The HTML5 specification uses pseudo-code to specify how HTML documents should be parsed. Here’s a taste:

If the byte at position is one of 0x09 (ASCII TAB), 0x0A (ASCII LF), 0x0C (ASCII FF), 0x0D (ASCII CR), 0x20 (ASCII space), or 0x2F (ASCII /) then advance position to the next byte and redo this substep.

If the byte at position is 0x3E (ASCII >), then abort the “get an attribute” algorithm. There isn’t one.

Otherwise, the byte at position is the start of the attribute name. Let attribute name and attribute value be the empty string.

…

This style of specification has provoked consternation among some, who prefer the “declarative” style of the HTML 4 specification, based on grammars.

Fortunately, I have spent a great deal of time over the past ten years learning about parsing and its security aspects, and I believe I can give here a very succinct grammar for HTML5.

A few preliminaries. I will be using a variant of Backus-Naur Form (BNF) grammars, in which “.” will denote any single input character, and postfix “*” will denote zero or more repetitions of the preceding construct (Kleene closure). I will use capitalized identifiers for the nonterminals of the grammar.

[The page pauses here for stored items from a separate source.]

Relaxed structures from a DFT study of one Ru atom on free-standing monolayer h-BN with a 21.8° tilt boundary of pentagons and heptagons, with B-B bonds

They can include metastable forms and reference structures, such as a clean host or a free molecule. Learned potentials proposed many of the starting structures, and made any amorphous part.

A slab (B48N48Ru), relaxed in r2SCAN+rVV10:
97
Lattice="13.252 0 0 0 19.331 0 0 0 14" pbc="T T F"
N 3.396 9.666 4.964
N 10.021 9.666 4.962
B 4.258 8.557 5.082
B 10.884 8.558 5.074
N 5.63 8.951 5.136
N 12.257 8.95 5.118
N 5.63 10.38 5.137
N 12.257 10.381 5.119
B 4.258 10.774 5.084
B 10.884 10.773 5.076
B 1.998 9.666 5.191
B 8.624 9.666 5.203
N 3.766 7.263 5.279
N 10.392 7.264 5.278
B 0.022 7.973 5.315
B 6.648 7.976 5.338
N 1.431 8.296 5.325
N 8.057 8.299 5.345
N 1.431 11.035 5.327
N 8.057 11.032 5.348
B 0.022 11.358 5.317
B 6.648 11.355 5.341
N 3.766 12.068 5.283
N 10.392 12.067 5.282
B 2.34 7.129 5.403
B 8.966 7.136 5.422
B 2.339 12.202 5.407
B 8.966 12.195 5.426
B 4.74 6.245 5.53
B 11.368 6.246 5.519
N 6.153 6.595 5.51
N 12.781 6.589 5.481
N 6.153 12.736 5.514
N 12.781 12.742 5.485
B 4.74 13.085 5.535
B 11.368 13.085 5.524
N 1.871 5.783 5.646
B 0.46 5.504 5.692
B 7.083 5.516 5.739
N 8.496 5.795 5.683
N 1.871 13.548 5.651
N 8.496 13.535 5.689
B 0.46 13.827 5.697
B 7.083 13.814 5.744
N 4.259 4.921 5.821
N 10.887 4.925 5.823
N 4.259 14.409 5.826
N 10.887 14.406 5.829
B 2.824 4.711 5.883
B 9.451 4.725 5.908
B 2.824 14.62 5.887
B 9.451 14.605 5.914
N 6.614 4.171 6.018
N 13.245 4.154 5.956
N 6.614 15.159 6.023
N 13.245 15.177 5.961
B 5.207 3.856 6.067
B 11.838 3.857 6.053
B 5.207 15.475 6.072
B 11.838 15.473 6.059
N 2.348 3.402 6.242
N 2.348 15.929 6.246
B 0.928 3.103 6.276
B 7.549 3.122 6.319
N 8.972 3.418 6.268
N 8.972 15.912 6.274
B 0.927 16.228 6.28
B 7.549 16.209 6.325
N 4.741 2.518 6.375
N 11.374 2.527 6.39
N 4.741 16.813 6.379
N 11.374 16.803 6.394
B 5.652 1.39 6.605
B 12.292 1.404 6.639
N 7.065 1.777 6.643
B 3.318 2.385 6.583
B 9.947 2.403 6.58
B 3.318 16.947 6.586
B 9.947 16.928 6.585
N 7.065 17.555 6.647
B 5.652 17.942 6.607
B 12.292 17.927 6.641
N 0.449 1.778 6.679
N 0.448 17.553 6.682
N 5.093 0 6.779
N 11.738 0 6.819
B 10.292 0 7.035
B 8.062 0.83 7.006
B 8.062 18.502 7.008
B 3.655 0.001 7.096
N 9.463 1.18 7.075
N 9.463 18.152 7.078
N 2.85 1.193 7.183
N 2.85 18.139 7.184
B 1.426 1.018 7.444
B 1.426 18.314 7.444
Ru 0.768 0.001 9.038

A slab (B48N48Ru), relaxed in r2SCAN+rVV10:
97
Lattice="13.252 0 0 0 19.331 0 0 0 14" pbc="T T F"
N 3.401 9.667 5.899
N 10.027 9.667 5.889
B 4.263 8.559 6.025
B 10.89 8.56 6.019
B 4.263 10.773 6.032
B 10.89 10.773 6.022
N 5.636 8.952 6.072
N 12.263 8.952 6.068
N 5.636 10.38 6.077
N 12.263 10.381 6.07
B 2.006 9.666 6.16
B 8.632 9.666 6.153
Ru 2.468 19.311 6.152
N 3.772 7.269 6.253
N 10.398 7.272 6.25
B 0.028 7.983 6.302
B 6.654 7.983 6.302
N 1.438 8.304 6.312
N 8.063 8.305 6.309
N 1.438 11.027 6.319
N 8.063 11.027 6.314
B 0.028 11.348 6.309
B 6.654 11.348 6.309
N 3.772 12.062 6.267
N 10.398 12.06 6.259
B 2.346 7.143 6.405
B 8.972 7.145 6.402
B 2.346 12.188 6.417
B 8.973 12.186 6.411
B 4.746 6.259 6.53
B 11.373 6.263 6.531
N 6.159 6.607 6.497
N 12.786 6.608 6.498
N 6.159 12.724 6.51
N 12.786 12.723 6.509
B 4.747 13.071 6.545
B 11.373 13.068 6.542
B 0.464 5.534 6.749
B 7.091 5.535 6.749
N 1.877 5.809 6.69
N 8.503 5.812 6.69
N 1.877 13.522 6.705
N 8.503 13.519 6.702
B 0.465 13.797 6.762
B 7.091 13.796 6.761
B 2.829 4.741 6.93
B 9.457 4.747 6.933
N 4.266 4.943 6.854
N 10.892 4.95 6.86
N 4.266 14.387 6.87
N 10.892 14.381 6.872
B 2.829 14.59 6.947
B 9.457 14.584 6.945
N 6.623 4.195 7.045
N 13.247 4.195 7.044
B 5.218 3.882 7.105
B 11.841 3.886 7.108
N 6.624 15.136 7.058
N 13.247 15.136 7.058
B 5.219 15.449 7.119
B 11.842 15.446 7.119
B 0.925 3.138 7.341
B 7.56 3.145 7.34
N 2.349 3.435 7.288
N 8.979 3.442 7.293
N 2.35 15.895 7.306
N 8.979 15.889 7.304
N 4.759 2.543 7.411
N 11.376 2.551 7.412
B 0.925 16.192 7.356
B 7.56 16.187 7.35
N 4.759 16.788 7.423
N 11.377 16.782 7.42
B 5.676 1.407 7.61
B 12.287 1.41 7.613
N 7.081 1.794 7.643
B 3.327 2.412 7.57
B 9.952 2.419 7.584
B 3.328 16.919 7.587
B 9.953 16.913 7.592
B 5.677 17.924 7.617
B 12.288 17.923 7.618
N 11.74 0.001 7.749
N 0.436 1.797 7.652
N 0.438 17.535 7.662
N 7.081 17.537 7.65
N 5.144 0 7.762
B 3.697 -0.001 8.009
B 10.303 0.001 7.978
B 1.43 0.817 8.006
B 8.075 0.831 7.972
N 9.471 1.178 8.032
N 9.471 18.155 8.036
B 1.431 18.513 8.021
B 8.075 18.502 7.975
N 2.852 1.184 8.088
N 2.853 18.145 8.111

A slab (B48N48Ru, net moment 2 μB), relaxed in r2SCAN+rVV10:
97
Lattice="13.252 0 0 0 19.331 0 0 0 14" pbc="T T F"
N 10.021 9.674 5.55
N 3.409 9.666 5.579
B 4.262 8.557 5.749
B 10.877 8.562 5.714
B 4.28 10.772 5.734
B 10.898 10.771 5.737
N 5.637 8.949 5.801
N 12.257 8.946 5.753
N 5.655 10.381 5.787
N 12.272 10.375 5.767
B 2.023 9.659 5.904
B 8.64 9.675 5.9
N 3.758 7.283 6.055
N 10.371 7.302 6.065
B 0.017 8.016 6.117
B 6.643 7.996 6.104
N 1.433 8.324 6.11
N 8.052 8.329 6.109
N 1.459 10.995 6.128
N 8.084 11.026 6.115
B 0.045 11.297 6.142
B 6.675 11.339 6.091
N 3.801 12.049 6.051
N 10.421 12.036 6.103
B 2.336 7.175 6.268
B 8.949 7.18 6.271
B 2.385 12.13 6.313
B 8.999 12.173 6.279
N 6.199 12.709 6.342
B 4.724 6.287 6.404
N 6.135 6.632 6.363
B 4.788 13.031 6.41
B 11.338 6.365 6.536
N 12.759 6.689 6.473
N 12.814 12.624 6.521
B 11.4 12.969 6.566
B 7.052 5.577 6.707
N 1.859 5.887 6.7
N 8.462 5.881 6.685
N 8.54 13.493 6.653
B 7.129 13.773 6.669
N 4.235 4.991 6.806
N 1.934 13.383 6.839
Ru 13.118 19.077 6.778
B 0.441 5.665 6.86
N 4.327 14.305 6.881
N 6.57 4.241 7.039
B 2.807 4.819 6.956
B 0.514 13.605 6.989
B 9.498 14.531 7.001
N 6.672 15.114 6.999
B 5.165 3.914 7.072
B 9.403 4.87 7.099
N 10.836 5.138 7.084
N 10.922 14.229 7.058
B 2.91 14.422 7.14
B 5.263 15.391 7.128
N 4.686 2.559 7.348
N 9.042 15.875 7.3
B 7.61 16.183 7.269
B 7.496 3.208 7.407
N 2.323 3.534 7.377
N 13.211 4.41 7.374
B 5.61 1.412 7.506
B 3.247 2.422 7.476
N 8.902 3.579 7.518
B 11.788 4.155 7.504
B 11.894 15.2 7.477
N 4.782 16.724 7.466
N 7.115 17.555 7.49
B 5.674 17.91 7.516
N 7.02 1.824 7.613
B 0.903 3.348 7.595
N 0.052 14.835 7.563
B 10.047 16.898 7.583
N 5.057 19.314 7.573
B 1.274 0.927 7.699
N 2.715 1.111 7.668
N 2.463 15.645 7.719
N 11.459 16.565 7.673
B 3.356 16.795 7.714
B 8.135 18.535 7.736
B 3.581 19.283 7.677
B 12.619 17.422 7.754
N 2.787 18.093 7.838
N 9.565 18.227 7.789
B 8.051 0.868 7.887
N 0.393 2.041 7.925
B 9.875 2.599 7.91
B 1.338 18.16 7.894
B 10.319 0.142 8.004
N 11.716 0.437 7.985
B 12.2 1.785 8.014
N 11.29 2.892 7.953
B 1.051 15.796 7.989
N 9.411 1.275 8.126
N 0.58 17.061 8.45

A slab (B48N48Ru), relaxed in r2SCAN+rVV10:
97
Lattice="13.252 0 0 0 19.331 0 0 0 14" pbc="T T F"
N 3.402 9.665 5.908
N 10.031 9.664 5.9
B 4.265 8.558 6.037
B 10.894 8.559 6.036
B 4.265 10.772 6.029
B 10.894 10.771 6.029
N 5.638 8.95 6.078
N 12.267 8.95 6.088
N 5.638 10.38 6.073
N 12.267 10.38 6.084
Ru 0.201 0.004 6.213
B 2.009 9.665 6.171
B 8.636 9.665 6.156
N 3.774 7.269 6.271
N 10.402 7.27 6.268
B 0.032 7.981 6.322
B 6.656 7.982 6.307
N 1.441 8.303 6.331
N 8.067 8.304 6.313
N 1.441 11.028 6.323
N 8.067 11.027 6.305
B 6.656 11.349 6.298
B 0.032 11.35 6.313
N 3.774 12.062 6.256
N 10.402 12.061 6.253
B 2.349 7.142 6.425
B 8.976 7.144 6.412
B 2.349 12.19 6.411
B 8.976 12.188 6.398
B 4.749 6.259 6.543
N 6.162 6.606 6.505
N 12.79 6.604 6.52
N 6.162 12.726 6.489
N 12.79 12.728 6.504
B 4.749 13.073 6.525
B 11.377 13.071 6.533
B 11.377 6.261 6.55
N 1.88 5.806 6.712
N 8.506 5.81 6.697
N 1.88 13.526 6.694
N 8.506 13.522 6.678
B 7.094 13.8 6.734
B 0.469 5.53 6.771
B 7.094 5.533 6.752
B 0.469 13.803 6.754
N 4.269 14.389 6.847
B 2.834 4.739 6.949
B 9.459 4.745 6.943
N 4.269 4.943 6.867
N 10.895 4.948 6.876
N 10.895 14.385 6.856
B 2.834 14.593 6.93
B 9.459 14.588 6.923
N 6.625 4.192 7.042
N 6.625 15.14 7.023
B 5.22 3.878 7.106
B 11.842 3.883 7.128
N 0.001 4.187 7.071
N 0.001 15.145 7.052
B 11.842 15.449 7.11
B 5.22 15.454 7.088
B 7.559 3.14 7.337
N 2.357 3.433 7.314
N 8.979 3.439 7.3
N 2.357 15.9 7.296
N 8.978 15.893 7.281
B 7.559 16.192 7.32
N 4.76 2.542 7.405
N 11.372 2.552 7.429
B 0.941 3.143 7.38
B 0.941 16.188 7.364
N 4.76 16.79 7.391
N 11.372 16.779 7.414
B 5.67 1.401 7.591
B 12.284 1.413 7.648
N 7.077 1.79 7.631
B 3.335 2.404 7.599
B 9.95 2.418 7.601
B 3.335 16.927 7.585
B 9.95 16.913 7.586
N 7.077 17.541 7.619
B 5.669 17.93 7.583
B 12.284 17.918 7.64
N 5.13 -0.001 7.728
N 0.453 17.534 7.741
N 0.453 1.796 7.751
N 11.731 -0.001 7.871
B 3.692 -0.001 7.99
B 10.28 -0.001 8.023
B 8.064 0.83 7.975
N 9.461 18.149 8.047
B 8.064 18.499 7.969
B 1.456 0.818 8.1
N 2.868 1.173 8.066
N 9.461 1.179 8.056
N 2.868 18.156 8.058
B 1.456 18.511 8.095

Here then is the grammar of HTML 5:

HTML5 = .*

Yes! No kidding, that really is the grammar. Any input that matches this grammar—which is to say, any input at all—is going to be accepted by just about any web browser, which will do its best to render something sensible. You can think of this as a degenerate case of Postel’s Law, in which browsers are extremely liberal in what they accept from others. They accept everything!

To be fair, the HTML5 specification does discuss “parse errors”, and says that HTML user agents can abort processing when they encounter them. But it also says that they can continue processing, and that’s what browsers seem to do.

This is no different from HTML 4, whose grammar really should be the same as this. Web browsers have always been very tolerant of “errors” in web pages; they try to render as much of their input as possible. The more complicated grammar that you will find in the HTML 4 specification is incomplete. It is not complete because it does not say what happens when a browser encounters “garbled” HTML; browsers have been left to decide this for themselves. Naturally enough, this leads to browsers that behave differently on the same input: browser incompatibility. And that leads, in turn, to certain security vulnerabilities.

The defenders of “declarative” specifications will note that HTML 4’s syntax specification is not only a grammar. That’s true, there is also a lot of English prose confusing things. Here are some questions for the defenders: is the HTML 4 specification equivalent to “.*”? If not, then when an input does not conform to the grammar of HTML 4, what DOM tree will a browser produce? (The answers are “no” and “only your browser knows”.)

The pseudo-code of the HTML5 specification is charmless, but it is pretty easy to convince yourself that it accepts “.*”.